Tuesday, December 04, 2007

Default tints and how they effect us all

Rise of the Fallen is still rolling out on a moderate pace. I'm just hoping that things will go this smoothly from now on. I'm getting extremely sick of trying to repair scripts that worked a week before, but somehow, fail to fire properly after a compile.

I ran into a single hiccup today that ended up opening up future possiblies. All problems should end with a result such as thing.

I have been thinking of a way to incorporate a character that I have always felt was an interesting concept: the vampire paladin. So after a month of planning, I decided I was gonna forge ahead and at least get the blueprint reference in place so I didn't have a tinker with it later. This female vampire paladin started to form as I began assigning the physical appearance. She needed some armor and I wanted to go with full plate. I constructed it in the best way I felt would suit her. It had to have it's own unique appearance.

I decided on a dark purple color for the steel. Saved and compiled it. Added it to the vampire and went for a play test to make sure the shadows rendered well. Behold, the steel was not showing up as purple. I tried it a couple more times, just to make sure that I hadn't missed something.

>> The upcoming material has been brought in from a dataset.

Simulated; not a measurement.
{"formula": "SrBi2ZrO6", "space_group": "R3", "property": "Seebeck coefficient against doping and temperature", "of": {"carriers": "electrons"}, "method": {"name": "Boltzmann equation at a constant relaxation time, on r²SCAN's bands with spin–orbit coupling", "program": "The DFT code and BoltzTraP2 26.3.1", "known_error": "In our only tests with gaps over 1 eV in r²SCAN, on three oxides and TiCoSb, whose gaps reach 2.2 eV, it fell short of all 14 measured coefficients, typically by a third."}, "notes": ["BoltzTraP2 interpolated the bands from 188 k-points that symmetry leaves distinct, and misses further points near the edges by about 1 meV.", "Each mass is that of one parabolic band with as many electrons and the same conductivity or Seebeck coefficient.", "The values without an axis are for grains of all orientations side by side.", "While one sign of carrier conducts, the coefficient depends on how the relaxation time changes with energy, and not on its length. The second set of values has scattering in proportion to the density of states, which in doped crystals missed measurements by more, nearly always falling short, and sometimes had the wrong sign.", "The highest power factor is sought among the dopings of 10¹⁷ to 10²¹ per cm³ that give the coefficient the carriers' own sign, and leave the Fermi level within 0.5 eV of the gap.", "Doping only moves the Fermi level in the static crystal's bands, which is crude at 10²¹ per cm³. Phonon drag and polarons are left out, and whether the crystal can be so doped or so heated isn't calculated.", "The remaining notes are on the crystal's structure and ground state.", "With spin–orbit coupling a gap in r²SCAN is usually too narrow, so it needn't be nearer the real one than the gap without."], "caution": "The crystal's structure or ground state is in some doubt; see the notes after the results.", "structure": {"cell": {"a": 6.033, "c": 15.103}, "sites": [["Bi", "3a", 0, 0, 0], ["Bi", "3a", 0, 0, 0.4985], ["Sr", "3a", 0, 0, 0.7202], ["Zr", "3a", 0, 0, 0.2084], ["O", "9b", 0.0729, 0.4113, 0.7704], ["O", "9b", 0.0745, 0.7333, 0.264]], "relaxed_in": "r²SCAN", "starting_structure": "a guess, made by putting other elements into a known structure and scaling its cell"}, "values": {"net_doping_per_cm3": [1e+18, 1e+19, 1e+20, 1e+21], "seebeck_coefficient_microvolt_per_K": {"300 K": [-595, -397, -207, -56], "600 K": [-679, -481, -285, -104], "900 K": [-725, -526, -329, -139]}, "seebeck_coefficient_with_scattering_by_density_of_states_microvolt_per_K": {"300 K": [-535, -338, -151, 3], "600 K": [-621, -423, -227, -51], "900 K": [-676, -477, -280, -98]}, "seebeck_coefficient_by_axis_microvolt_per_K": {"a": {"300 K": [-597, -400, -209, -58], "600 K": [-682, -484, -288, -108], "900 K": [-728, -529, -332, -142]}, "c": {"300 K": [-588, -391, -201, -48], "600 K": [-670, -471, -275, -91], "900 K": [-714, -516, -318, -127]}}, "conductivity_over_relaxation_time_1e18_per_ohm_m_s": {"300 K": [0.025, 0.25, 2.4, 16], "600 K": [0.017, 0.17, 1.7, 12], "900 K": [0.012, 0.12, 1.2, 9.4]}, "conductivity_over_relaxation_time_by_axis_1e18_per_ohm_m_s": {"a": {"300 K": [0.028, 0.28, 2.7, 18], "600 K": [0.02, 0.2, 1.9, 14], "900 K": [0.014, 0.14, 1.4, 11]}, "c": {"300 K": [0.019, 0.19, 1.8, 11], "600 K": [0.012, 0.12, 1.2, 7.9], "900 K": [0.0083, 0.083, 0.8, 6.0]}}, "fermi_level_above_the_conduction_band_bottom_eV": {"300 K": [-0.12, -0.06, 0.01, 0.13], "600 K": [-0.3, -0.18, -0.05, 0.1], "900 K": [-0.5, -0.33, -0.14, 0.06]}, "conductivity_mass_in_electron_masses": {"300 K": [1.1, 1.1, 1.2, 1.8], "600 K": [1.6, 1.6, 1.7, 2.3], "900 K": [2.3, 2.3, 2.4, 3.0]}, "seebeck_mass_in_electron_masses": {"300 K": [2.2, 2.2, 2.2, 1.9], "600 K": [2.1, 2.1, 2.1, 1.9], "900 K": [2.0, 2.0, 2.0, 1.8]}, "highest_power_factor_over_relaxation_time_1e10_W_per_m_K2_s": {"300 K": 11, "600 K": 18, "900 K": 20}, "doping_at_that_power_factor_per_cm3": {"300 K": 2e+20, "600 K": 4e+20, "900 K": 5e+20}, "seebeck_coefficient_at_that_power_factor_microvolt_per_K": {"300 K": -158, "600 K": -182, "900 K": -188}, "gap_of_these_bands_eV": 2.87}, "ground_state": {"method": "r²SCAN", "program": "dft", "energy_above_hull_meV_per_atom": 92, "magnetic_order": "none"}, "notes_on_the_results": {"notes": ["The bands have a gap of 2.87 eV, against a gap of 3.54 eV without spin–orbit coupling.", "Within 0.3 eV of their bottom, the conduction bands have minima at a point near k = (0.15, 0.33, 1.07) (6 valleys, in one spin–orbit branch). Here k is in the reciprocal axes of the conventional cell. Valleys with a barrier of under 15 meV between them count as one. Where the coupling parts the spins, a valley that is named for a point may lie beside it.", "The remaining notes are on the crystal's structure and ground state.", "The crystal's relaxation moved far from the starting structure.", "Without spin–orbit coupling, a wide gap in r²SCAN of an oxide of Bi is typically within about 10% of the measured edge of absorption."]}, "run_times": {"this_property": ["r²SCAN+SOC single point with band energies, 3 runs (10 atoms, 4×4×4 k-mesh): from 7 s (bands at 21 k-points) to 42 s (bands at 163 k-points) on 16 vCPUs, summing to 60 s.", "BoltzTraP2, band interpolation and Boltzmann transport (10 atoms, 12 bands, 188 irreducible k-points): 7 s on 4 vCPUs (Intel Xeon).", "BoltzTraP2, band interpolation and search for valleys (10 atoms, 12 bands, 188 irreducible k-points): 3 s on 4 vCPUs (Intel Xeon).", "Together these used 17 vCPU-minutes."]}}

The non-player characters have a default tint setting. The inventory tints mean little unless you remove the default setting. I was able to achieve the dark purple, by changing the character tints.

This would come in handy if you had a non-player controlled character that only wore black. You could change their personal tints, so no matter what they donned, the tints would show as "black". Pretty handy, if you ask me. This would fit in nicely with a "Johnny Cash" type character or a druid that only wore earth tones. There might even be a lingering theme of Miami Vice in there somewhere.